EXERCISE OBJECTIVE: In the text on the Erie Canal and American views of the future, Kurt Andersen is quoted as saying that a default to nostalgia "helped soften the ground for the right's project." Explain in one or two sentences how, according to the text, it did so.

GIVEN TEXT:
By the early-1820s, London investors were eager to buy Erie Canal bonds, even though it was just a decade earlier that British troops had burned Washington D.C. The canal’s foremost advocate, New York Gov. DeWitt Clinton, opened the waterway with a weeklong celebration in October 1825, topped by pouring Lake Erie water into the Atlantic. The U.S. had come to be seen as a country that embraced the future, a reputation that would persist over centuries.

The current decade will see the canal’s 2025 bicentennial, followed the next year by the U.S. Semiquincentennial, officially marking the nation’s 250th anniversary. Recalling the U.S. Bicentennial, I know such celebrations can’t conceal a nation’s troubles, as in that post-Vietnam, post-Watergate, inflation- and crime-ridden juncture of national self-doubt. Yet the 1970s of my childhood still had some vivid and hopeful views of the future, as with NASA’s sketches of orbital colonies or kids’ letters to the people of 2076.

In his book Evil Geniuses, Kurt Andersen complains that American culture has become increasingly past-oriented over the last several decades. Looking through old photos, he notes that the look of everyday life—clothing, vehicles, buildings—used to change much faster, say in 1950–1970 compared to 2000–2020. He sees a political aspect to this: “The general default to nostalgia that started in the 1970s helped soften the ground for the right’s project,” making people more amenable to old-style economic nostrums and a lack of political reform.

DATA EXTRACT:
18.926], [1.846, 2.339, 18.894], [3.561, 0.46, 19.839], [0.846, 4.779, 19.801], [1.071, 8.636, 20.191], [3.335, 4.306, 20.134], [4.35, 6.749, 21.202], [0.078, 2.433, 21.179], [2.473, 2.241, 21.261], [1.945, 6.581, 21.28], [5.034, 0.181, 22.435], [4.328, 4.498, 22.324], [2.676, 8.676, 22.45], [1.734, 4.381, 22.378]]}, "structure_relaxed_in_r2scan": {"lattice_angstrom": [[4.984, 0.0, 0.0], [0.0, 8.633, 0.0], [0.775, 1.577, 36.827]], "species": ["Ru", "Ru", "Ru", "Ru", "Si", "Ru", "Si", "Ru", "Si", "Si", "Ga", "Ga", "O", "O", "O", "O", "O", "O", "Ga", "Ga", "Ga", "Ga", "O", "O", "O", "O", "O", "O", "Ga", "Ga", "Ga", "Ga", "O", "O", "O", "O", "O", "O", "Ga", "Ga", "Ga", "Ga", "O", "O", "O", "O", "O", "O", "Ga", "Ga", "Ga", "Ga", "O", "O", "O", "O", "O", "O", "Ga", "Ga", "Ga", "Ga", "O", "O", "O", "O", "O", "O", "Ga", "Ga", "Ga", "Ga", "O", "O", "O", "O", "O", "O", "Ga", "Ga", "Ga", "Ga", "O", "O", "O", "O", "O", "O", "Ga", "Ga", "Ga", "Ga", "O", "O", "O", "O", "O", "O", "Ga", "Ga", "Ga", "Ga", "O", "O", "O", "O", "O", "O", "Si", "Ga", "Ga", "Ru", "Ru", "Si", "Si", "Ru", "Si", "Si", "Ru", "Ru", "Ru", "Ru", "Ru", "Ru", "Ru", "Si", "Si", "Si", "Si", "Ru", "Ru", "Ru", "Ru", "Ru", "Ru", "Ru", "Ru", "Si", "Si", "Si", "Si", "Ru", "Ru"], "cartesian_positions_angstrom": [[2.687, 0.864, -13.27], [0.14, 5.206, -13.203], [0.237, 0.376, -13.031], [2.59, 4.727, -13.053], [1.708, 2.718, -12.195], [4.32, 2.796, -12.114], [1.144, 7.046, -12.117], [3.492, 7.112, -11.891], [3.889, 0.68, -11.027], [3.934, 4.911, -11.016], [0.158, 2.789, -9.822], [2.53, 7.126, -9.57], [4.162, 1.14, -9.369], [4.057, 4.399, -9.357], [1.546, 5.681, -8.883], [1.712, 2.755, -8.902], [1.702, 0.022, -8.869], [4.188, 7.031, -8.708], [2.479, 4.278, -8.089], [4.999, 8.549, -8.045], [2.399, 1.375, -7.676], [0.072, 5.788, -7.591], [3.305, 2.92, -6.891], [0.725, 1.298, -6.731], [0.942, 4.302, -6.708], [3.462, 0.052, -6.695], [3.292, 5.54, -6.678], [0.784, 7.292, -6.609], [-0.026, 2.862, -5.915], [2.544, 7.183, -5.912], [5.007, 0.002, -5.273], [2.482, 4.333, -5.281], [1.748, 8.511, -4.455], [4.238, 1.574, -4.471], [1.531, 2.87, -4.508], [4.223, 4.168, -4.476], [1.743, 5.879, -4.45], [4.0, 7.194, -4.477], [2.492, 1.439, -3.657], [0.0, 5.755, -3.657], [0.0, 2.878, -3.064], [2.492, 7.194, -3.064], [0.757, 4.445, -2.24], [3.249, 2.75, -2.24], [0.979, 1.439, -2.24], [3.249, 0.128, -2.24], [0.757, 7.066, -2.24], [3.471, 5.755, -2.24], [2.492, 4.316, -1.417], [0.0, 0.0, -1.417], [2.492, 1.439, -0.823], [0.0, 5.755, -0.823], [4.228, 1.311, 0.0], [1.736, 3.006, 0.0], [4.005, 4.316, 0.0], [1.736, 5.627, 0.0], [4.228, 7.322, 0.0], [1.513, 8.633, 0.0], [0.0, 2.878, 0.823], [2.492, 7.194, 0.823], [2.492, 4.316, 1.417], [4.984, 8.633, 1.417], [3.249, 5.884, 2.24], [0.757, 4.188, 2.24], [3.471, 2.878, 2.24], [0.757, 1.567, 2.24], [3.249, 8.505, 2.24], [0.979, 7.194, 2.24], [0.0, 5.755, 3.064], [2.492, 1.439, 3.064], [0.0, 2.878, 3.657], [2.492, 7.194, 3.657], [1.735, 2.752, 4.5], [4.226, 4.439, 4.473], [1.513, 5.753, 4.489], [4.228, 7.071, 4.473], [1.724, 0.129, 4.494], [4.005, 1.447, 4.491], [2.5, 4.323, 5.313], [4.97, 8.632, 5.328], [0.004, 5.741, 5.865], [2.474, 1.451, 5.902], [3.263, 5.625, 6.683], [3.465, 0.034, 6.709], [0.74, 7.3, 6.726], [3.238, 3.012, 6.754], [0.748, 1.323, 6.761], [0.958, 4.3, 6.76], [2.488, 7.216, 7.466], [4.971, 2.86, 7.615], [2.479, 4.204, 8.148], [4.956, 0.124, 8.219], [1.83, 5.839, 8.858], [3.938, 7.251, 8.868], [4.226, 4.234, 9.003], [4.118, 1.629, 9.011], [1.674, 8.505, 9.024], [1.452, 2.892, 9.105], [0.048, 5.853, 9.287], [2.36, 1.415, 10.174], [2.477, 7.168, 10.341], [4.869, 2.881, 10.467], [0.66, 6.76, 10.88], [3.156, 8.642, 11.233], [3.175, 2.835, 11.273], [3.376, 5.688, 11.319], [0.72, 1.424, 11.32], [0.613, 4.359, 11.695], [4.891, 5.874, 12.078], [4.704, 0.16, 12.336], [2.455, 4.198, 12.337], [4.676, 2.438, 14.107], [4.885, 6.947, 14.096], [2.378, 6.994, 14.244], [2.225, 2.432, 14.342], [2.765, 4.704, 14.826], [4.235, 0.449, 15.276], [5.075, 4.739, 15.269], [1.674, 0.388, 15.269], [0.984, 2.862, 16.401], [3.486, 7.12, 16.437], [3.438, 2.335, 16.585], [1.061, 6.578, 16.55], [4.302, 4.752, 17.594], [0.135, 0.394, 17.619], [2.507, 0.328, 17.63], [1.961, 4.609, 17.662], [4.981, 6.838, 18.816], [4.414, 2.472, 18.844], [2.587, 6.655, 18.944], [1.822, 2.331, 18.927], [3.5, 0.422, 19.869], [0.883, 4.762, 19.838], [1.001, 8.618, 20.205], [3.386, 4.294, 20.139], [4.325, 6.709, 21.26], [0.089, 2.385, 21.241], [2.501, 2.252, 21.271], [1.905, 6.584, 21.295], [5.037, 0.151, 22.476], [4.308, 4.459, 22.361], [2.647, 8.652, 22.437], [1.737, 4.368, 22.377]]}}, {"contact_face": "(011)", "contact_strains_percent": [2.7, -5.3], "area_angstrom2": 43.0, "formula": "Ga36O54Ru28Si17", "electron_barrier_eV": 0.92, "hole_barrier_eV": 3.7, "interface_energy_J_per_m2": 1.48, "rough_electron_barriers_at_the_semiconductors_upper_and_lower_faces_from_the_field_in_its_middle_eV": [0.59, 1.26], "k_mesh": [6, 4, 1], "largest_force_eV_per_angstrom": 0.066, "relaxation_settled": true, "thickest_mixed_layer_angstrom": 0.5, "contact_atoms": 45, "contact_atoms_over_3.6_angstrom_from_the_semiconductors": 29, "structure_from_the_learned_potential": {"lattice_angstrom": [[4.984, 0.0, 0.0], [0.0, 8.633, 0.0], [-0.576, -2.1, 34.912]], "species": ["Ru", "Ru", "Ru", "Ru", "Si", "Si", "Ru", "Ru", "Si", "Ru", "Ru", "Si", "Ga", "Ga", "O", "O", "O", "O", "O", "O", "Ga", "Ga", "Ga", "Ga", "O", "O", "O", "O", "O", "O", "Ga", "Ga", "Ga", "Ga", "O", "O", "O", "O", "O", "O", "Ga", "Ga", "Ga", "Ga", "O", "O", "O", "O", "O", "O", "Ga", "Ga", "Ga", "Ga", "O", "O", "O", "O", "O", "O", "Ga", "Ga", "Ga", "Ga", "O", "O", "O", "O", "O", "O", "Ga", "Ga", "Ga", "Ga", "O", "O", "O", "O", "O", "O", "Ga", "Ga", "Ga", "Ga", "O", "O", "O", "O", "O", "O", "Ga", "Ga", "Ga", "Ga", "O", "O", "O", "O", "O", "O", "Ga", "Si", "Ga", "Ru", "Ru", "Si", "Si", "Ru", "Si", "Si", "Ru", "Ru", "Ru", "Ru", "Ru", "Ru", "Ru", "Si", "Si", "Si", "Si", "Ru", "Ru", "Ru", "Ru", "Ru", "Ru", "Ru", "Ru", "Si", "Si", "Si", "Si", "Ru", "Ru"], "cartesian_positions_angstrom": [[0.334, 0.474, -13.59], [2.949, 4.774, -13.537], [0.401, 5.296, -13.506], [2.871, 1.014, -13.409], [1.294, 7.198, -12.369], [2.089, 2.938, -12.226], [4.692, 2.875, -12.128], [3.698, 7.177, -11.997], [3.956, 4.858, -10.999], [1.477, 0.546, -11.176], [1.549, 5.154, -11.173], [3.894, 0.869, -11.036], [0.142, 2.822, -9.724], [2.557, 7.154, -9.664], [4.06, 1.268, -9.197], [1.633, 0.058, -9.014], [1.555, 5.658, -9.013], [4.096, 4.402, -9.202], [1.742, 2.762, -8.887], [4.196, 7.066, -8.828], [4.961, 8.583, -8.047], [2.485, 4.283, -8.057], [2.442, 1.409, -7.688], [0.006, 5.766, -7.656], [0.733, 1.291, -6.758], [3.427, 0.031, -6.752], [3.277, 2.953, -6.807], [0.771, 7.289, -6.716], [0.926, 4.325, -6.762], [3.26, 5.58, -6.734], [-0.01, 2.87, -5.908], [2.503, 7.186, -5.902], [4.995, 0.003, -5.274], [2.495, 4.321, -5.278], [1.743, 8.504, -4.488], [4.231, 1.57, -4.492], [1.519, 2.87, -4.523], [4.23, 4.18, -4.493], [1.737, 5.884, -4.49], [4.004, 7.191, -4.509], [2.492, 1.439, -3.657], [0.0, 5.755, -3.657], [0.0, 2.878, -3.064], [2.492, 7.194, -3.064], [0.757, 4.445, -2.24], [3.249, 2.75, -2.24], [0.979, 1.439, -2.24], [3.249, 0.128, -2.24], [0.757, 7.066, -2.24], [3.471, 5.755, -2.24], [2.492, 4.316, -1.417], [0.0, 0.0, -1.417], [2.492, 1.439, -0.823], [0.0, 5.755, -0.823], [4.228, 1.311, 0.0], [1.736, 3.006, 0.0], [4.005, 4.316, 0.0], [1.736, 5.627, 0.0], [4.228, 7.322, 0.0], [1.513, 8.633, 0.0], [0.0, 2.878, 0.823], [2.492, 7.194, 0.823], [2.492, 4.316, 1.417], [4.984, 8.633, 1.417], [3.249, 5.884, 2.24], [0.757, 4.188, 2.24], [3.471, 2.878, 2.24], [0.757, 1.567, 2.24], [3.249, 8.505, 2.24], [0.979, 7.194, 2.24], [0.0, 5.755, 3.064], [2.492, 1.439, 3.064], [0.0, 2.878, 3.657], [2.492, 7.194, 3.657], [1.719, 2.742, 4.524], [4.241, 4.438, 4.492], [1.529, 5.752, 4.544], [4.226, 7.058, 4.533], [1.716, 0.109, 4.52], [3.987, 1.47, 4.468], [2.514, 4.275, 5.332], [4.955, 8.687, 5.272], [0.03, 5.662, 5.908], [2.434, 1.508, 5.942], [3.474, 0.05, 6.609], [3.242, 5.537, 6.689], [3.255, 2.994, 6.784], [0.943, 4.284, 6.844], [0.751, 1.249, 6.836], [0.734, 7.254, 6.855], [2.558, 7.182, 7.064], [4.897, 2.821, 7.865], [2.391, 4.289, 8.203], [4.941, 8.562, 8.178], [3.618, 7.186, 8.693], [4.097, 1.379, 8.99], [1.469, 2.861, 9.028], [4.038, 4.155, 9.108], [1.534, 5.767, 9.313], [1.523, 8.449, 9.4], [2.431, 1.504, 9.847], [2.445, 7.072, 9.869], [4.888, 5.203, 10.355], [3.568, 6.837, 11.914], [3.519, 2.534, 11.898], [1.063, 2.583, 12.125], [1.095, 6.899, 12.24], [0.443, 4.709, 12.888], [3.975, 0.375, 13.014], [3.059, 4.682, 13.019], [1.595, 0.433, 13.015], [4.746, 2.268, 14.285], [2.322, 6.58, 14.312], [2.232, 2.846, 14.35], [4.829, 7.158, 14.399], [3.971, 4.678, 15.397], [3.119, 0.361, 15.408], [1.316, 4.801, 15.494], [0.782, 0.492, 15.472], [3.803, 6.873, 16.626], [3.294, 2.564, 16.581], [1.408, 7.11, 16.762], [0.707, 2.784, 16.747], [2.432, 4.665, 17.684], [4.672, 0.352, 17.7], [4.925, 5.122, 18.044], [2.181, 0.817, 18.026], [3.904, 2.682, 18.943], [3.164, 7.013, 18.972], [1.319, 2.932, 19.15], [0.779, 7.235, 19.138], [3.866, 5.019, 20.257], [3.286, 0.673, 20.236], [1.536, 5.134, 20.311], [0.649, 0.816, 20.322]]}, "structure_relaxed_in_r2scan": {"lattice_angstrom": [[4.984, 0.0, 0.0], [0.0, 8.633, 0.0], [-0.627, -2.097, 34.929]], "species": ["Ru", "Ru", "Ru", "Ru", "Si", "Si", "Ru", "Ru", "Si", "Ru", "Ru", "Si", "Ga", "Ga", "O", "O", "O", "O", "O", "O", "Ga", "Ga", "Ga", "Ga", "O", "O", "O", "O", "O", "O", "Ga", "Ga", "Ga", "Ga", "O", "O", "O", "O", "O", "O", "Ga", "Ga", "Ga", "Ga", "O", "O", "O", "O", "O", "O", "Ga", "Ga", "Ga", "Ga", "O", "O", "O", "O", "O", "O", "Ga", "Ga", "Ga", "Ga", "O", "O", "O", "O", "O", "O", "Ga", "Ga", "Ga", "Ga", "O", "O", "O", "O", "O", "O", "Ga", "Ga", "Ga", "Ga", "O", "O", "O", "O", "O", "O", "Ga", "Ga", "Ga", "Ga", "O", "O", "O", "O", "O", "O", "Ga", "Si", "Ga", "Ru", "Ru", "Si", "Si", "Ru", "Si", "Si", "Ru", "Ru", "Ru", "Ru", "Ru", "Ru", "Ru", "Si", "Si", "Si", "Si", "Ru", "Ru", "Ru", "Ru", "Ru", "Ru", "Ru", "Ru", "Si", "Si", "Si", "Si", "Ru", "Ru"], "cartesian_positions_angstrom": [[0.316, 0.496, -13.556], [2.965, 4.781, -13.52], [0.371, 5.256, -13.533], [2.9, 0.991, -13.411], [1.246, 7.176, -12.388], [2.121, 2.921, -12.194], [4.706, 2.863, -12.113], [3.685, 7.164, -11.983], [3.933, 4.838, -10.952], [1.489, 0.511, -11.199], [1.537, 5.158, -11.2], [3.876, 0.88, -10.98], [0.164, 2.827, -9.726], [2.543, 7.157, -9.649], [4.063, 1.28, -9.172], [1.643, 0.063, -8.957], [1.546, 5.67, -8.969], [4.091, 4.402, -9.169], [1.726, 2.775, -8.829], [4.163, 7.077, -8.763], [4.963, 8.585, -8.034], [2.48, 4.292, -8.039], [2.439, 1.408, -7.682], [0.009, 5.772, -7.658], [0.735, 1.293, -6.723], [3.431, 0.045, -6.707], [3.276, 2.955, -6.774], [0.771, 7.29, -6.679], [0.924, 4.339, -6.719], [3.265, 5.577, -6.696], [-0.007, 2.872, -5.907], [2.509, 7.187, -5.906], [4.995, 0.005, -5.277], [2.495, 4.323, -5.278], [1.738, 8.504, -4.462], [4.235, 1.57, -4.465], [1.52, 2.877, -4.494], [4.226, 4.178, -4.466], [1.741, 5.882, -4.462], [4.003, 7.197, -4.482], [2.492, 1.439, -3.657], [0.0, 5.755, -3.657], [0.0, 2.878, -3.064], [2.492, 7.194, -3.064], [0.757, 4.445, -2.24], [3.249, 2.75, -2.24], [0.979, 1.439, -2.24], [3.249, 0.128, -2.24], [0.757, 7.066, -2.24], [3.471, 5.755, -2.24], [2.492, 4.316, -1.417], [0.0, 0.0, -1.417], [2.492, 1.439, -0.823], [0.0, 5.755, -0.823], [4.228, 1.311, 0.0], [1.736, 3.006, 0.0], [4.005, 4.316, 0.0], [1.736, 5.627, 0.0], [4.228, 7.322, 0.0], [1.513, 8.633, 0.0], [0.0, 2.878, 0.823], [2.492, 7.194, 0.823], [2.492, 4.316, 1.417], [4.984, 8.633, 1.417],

ANSWER TO THE PROBLEM: The general default to nostalgia that started in the 1970s made people more amenable to old-style economic nostrums and a lack of political reform.